Sunday, November 9, 2014

Nowhere to Hide and Jeff

There is no better advertising than word of mouth. No better compliment than having a satisfied adopter come back for an additional horse or having a potential adopter come to the MMSC because they have heard good things about our horses, our ethos, and our adoption procedures.

Lauren and Louie
So I was really, pleased to hear that Lauren W. who had adopted a horse from us in early 2013-and a horse that had had many physical challenges to overcome to boot!—was so pleased with her “Louie” that she had told her boyfriend, Jeff, to come to us to find his “dream horse.”

To do what? I wondered.

“To be together, go on trail rides, maybe little shows, maybe not. Something quiet. Something easy. He has ridden Western maybe ten times, English maybe three.”

Ah yes! I had the perfect horse for him: Formaggio! A very solid citizen—a horse with the duty bound attitude of a US Marine. Big too, 16.3. Man sized. 

 A few weeks later, after Jeff’s application had arrived and been approved, I looked up from my desk where I was catching up on emails and saw a hulk of a man walking towards the arena.

“Catherine!” I called. “Who is that?”

She darted back out of the office and was back in a flash.

“That’s Jeff Tow-Arnett, Lauren’s boyfriend. Remember he and Lauren were coming in from Minnesota today to try horses?”

“But, but…he’s HUGE! I mean he looks like a pro linebacker! Thank goodness Formaggio is big!” 

Shortly thereafter Jeff, and two other titans, one male, one female strode into the office. They looked like gods from Mount Olympus; all three were over six feet tall and tautly muscled; the men built like mighty burr oaks, the woman like a lofty willow.

I caught a glimpse of the nymphlike Lauren standing to one side. 

“Lauren!” I gave her a hug.  

“This is Jeff,” she said, “and his brother Nick, and Nick’s fiancĂ©, Jessie.”

Jessie and Nick

“Welcome!” I said. “My goodness,” I couldn’t help myself from adding. “You two guys look like football players and you, you…”I looked at Jessie.

“We are football players,” said Jeff with a grin.

“And Jessie’s a professional volley ball player,” Nick offered.

Jessie was at least 6.2”, long limbs, long neck, long hair, long everywhere.  Both men had chests, arms, and quads like the granite boulders on the rocky coasts of MaineNick was taller with gentle brown eyes and military correct posture. Jeff, the more massive of two, had Samson-like curls grazing his broad shoulders and a winsome smile.

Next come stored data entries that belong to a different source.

Task: estimate the r²SCAN+rVV10 result for neutral Ni on the Ag site (Ni_{Ag}) in Ag2Cu3NiSn2 [Pmm2, no. 25] (32-atom cell, from the pure elements).
Answer: ΔEf -0.32 eV

Q: What does HISS give for cobalt(II) fluorosulfate [P-3, no. 147]?
A: The electron effective mass is 6.71 mₑ.

Q: What does GGA-PBEsol give for a neutral S vacancy (site 2 of 5) in Hg2Zn6S5Se3 [R3m] (48-atom cell, from the pure elements)?
A: The ΔEf is 2.28 eV.

Q: What does DFT-LDA give for a sheet of TlBr [Cmcm] (2 layers)?
A: The ionization potential (IP) is 5.45 eV.

Q: What does PET-OMat-S (machine-learned potential) give for MgCd3Zn2Te4S2 [Cm, no. 8]?
A: The formation energy from the elements is -0.59 eV atom⁻¹.

Q: What does GGA-PBEsol give for a (11-20) slab of CrRu3 [P-6m2, no. 187] (8.0 Å film)?
A: The work function Φ is 4.47 eV.

Q: What does HSE06+D3(BJ) give for neutral Hf on the Se site (Hf_{Se}) (site 3 of 5) in Hf4TaSe10 [P-3m1, no. 164] (45-atom cell, from the pure elements) (remark: doubtful: it includes the strain energy of another functional's geometry)?
A: The ΔEf is 4.57 eV.

Task: estimate the SOGGA result for a (110) slab of SrNiIn4 [Cmcm, no. 63] (8.6 Å film).
Answer: work function Φ 3.36 eV

Task: estimate the GGA-PBEsol result for ordered Zn0.5Cd0.5SnAs2 [I-4, no. 82].
Answer: cell volume per atom 26.4 A^3/atom

Q: What does r²SCAN+D3(BJ) give for a (110) slab of NaCaP [F-43m, no. 216] (4.7 Å film)?
A: The ionization potential (IP) is 3.72 eV.

Q: What does HSE give for K3CaHP2O8 [C2/m, no. 12]?
A: The theoretical maximum gap around the Fermi energy is 6.851 eV and the theoretical gap between the highest occupied and lowest unoccupied levels is 6.851 eV.

Task: estimate the HSE result for a Ge atom occupying a Ga lattice site (Ge_{Ga}) (9-fold site) in Y4PtGa12 [Im-3m, no. 229] (1 in 24) (remark: doubtful).
Answer: average DOS within approximately ±0.4 eV of the Fermi level 0.249 states/eV per atom

Q: What does HSE give for the (100) surface of CdZn4SSe4 [I-4m2] (6.0 Å film)?
A: The surface formation energy is 0.39 J/m^2.

Task: estimate the r²SCAN result for the (10-10) surface of Pd6Cu2Ge [P-62m] (18.8 Å film).
Answer: average nearest-neighbor distance 2.554 Å, film thickness (nucleus to nucleus) 17.11 Å and smallest interatomic separation 2.477 Å

Q: What does r²SCAN give for Li substituting for Cu in NbRh2Cu [P4/mmm] (1 in 8)?
A: The substitution energy is 0.10 eV.

Task: estimate the r²SCAN+rVV10 result for a (110) slab of Hf3TaNi2 [Fmm2, no. 42] (4.4 Å film).
Answer: work function Φ 3.95 eV

Q: What does GGA-PBEsol give for a (001) slab of WCr [P4/nmm, no. 129] (6.0 Å film)?
A: The work function Φ is 4.45 eV.

Q: What does HSE give for Pd6Au2Ag [C2/m, no. 12]?
A: The theoretical bandgap energy is 0.00 eV.

Task: estimate the r²SCAN result for a neutral Mo vacancy (site 1 of 3) in WMo [Amm2] (36-atom cell).
Answer: mean radial shift ⟨Δr⟩ of the defect's first neighbours (negative if inward) -0.016 Å and maximum atomic displacement in the host lattice 0.029 Å

Task: estimate the HSE result for a free-standing 2D crystal of MgSnO2 [Pmm2, no. 25] (1 layer) (remark: doubtful: it includes the strain energy of another functional's geometry).
Answer: formation energy from the elements -1.81 eV atom⁻¹

Task: estimate the PBEsol+DMFT result for a (0001) slab of Cr3Fe [R-3m, no. 166] (5.6 Å film).
Answer: largest persistent d-electron local moment in the paramagnet 2.365 Bohr magnetons and maximum instantaneous local moment of a d shell 3.094 Bohr magnetons

Task: estimate the HSE result for a neutral F vacancy (10-fold site) in SrPb2F6 [Immm] (36-atom cell, from the pure elements).
Answer: ΔEf 5.57 eV

Q: What does r²SCAN+rVV10 give for ordered Hf0.75Zr0.25Se0.25Te1.75 [Cm, no. 8]?
A: The average DOS within approximately ±0.4 eV of the Fermi level is 0.207 states/eV per atom.

Task: estimate the SevenNet-l3i5 (machine-learned potential) result for Cu2HgSiSSe3 [Cm, no. 8].
Answer: bulk modulus K 59 GPa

Computed values

## MgPd2Ga (space group P4/mmm)
r2SCAN meta-GGA results
remark: doubtful: it relaxed to a cell whose proportions differ from the given one's by over 8%; without LO-TO splitting
highest optical phonon frequency at Γ: 285 cm-1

Calculated properties

[DFT-HSE06] Si8CGe7 (space group Pmm2), neutral silicon vacancy defect (site 2 of 6), 32-atom cell, from the pure elements (remark: doubtful: it includes the strain energy of another functional's geometry): formation energy = 2.7 eV
[WC] Sr2MgS3 (space group P-3m1), neutral magnesium vacancy defect, 24-atom cell, from the pure elements (remark: doubtful: it includes the strain energy of another functional's geometry): formation energy = 5.9 eV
## bare Cu(100), ordered monolayer of the thiol C12H26S (R-SH → RS* + ½ H2, R = dodecyl), 5.26 molecules per nm², 2 per cell
optB88-vdW on rev-vdW-DF2 geometries results
remark: not checked against measurements; noisy by about 0.05 eV
work function of the uncoated surface: 4.85 eV

## (110) face of bare molybdenum, ordered monolayer of the carboxylic acid C13H23F3O2 (R-COOH → RCOO* + ½ H2, R = 12,12,12-trifluorododecyl), 3.58 molecules per nm², 1 per cell
rev-vdW-DF2 results
remark: not checked against measurements
work function of the uncoated surface: 4.86 eV

## (110) face of bare tungsten, ordered monolayer of the phosphonic acid C6H7O3P (R-PO(OH)2 → RPO3* + H2, R = phenyl), 4.04 molecules per nm², 2 per cell
optB88-vdW on rev-vdW-DF2 geometries results
remark: not checked against measurements; noisy by about 0.05 eV
work function of the uncoated surface: 5.07 eV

“Wow! That’s cool. So, Jeff, I hear you are looking for a quiet, dependable trail horse? Let’s go to the barn. I believe I have the perfect one for you!” His name is Formaggio.

“What about Noah?” he fired back.

“Well he isn’t totally sound yet,” I said, brushing the question off.

That was the truth. But that wasn’t the full truth. Noah still was very volatile under saddle although he and his rider, Alicia, were making in progress. A green rider would be totally wrong for Noah. Besides, I was a bit of a snob. A football player for MY NOAH???!!!

“Let’s just start with Formaggio, shall we?” I responded.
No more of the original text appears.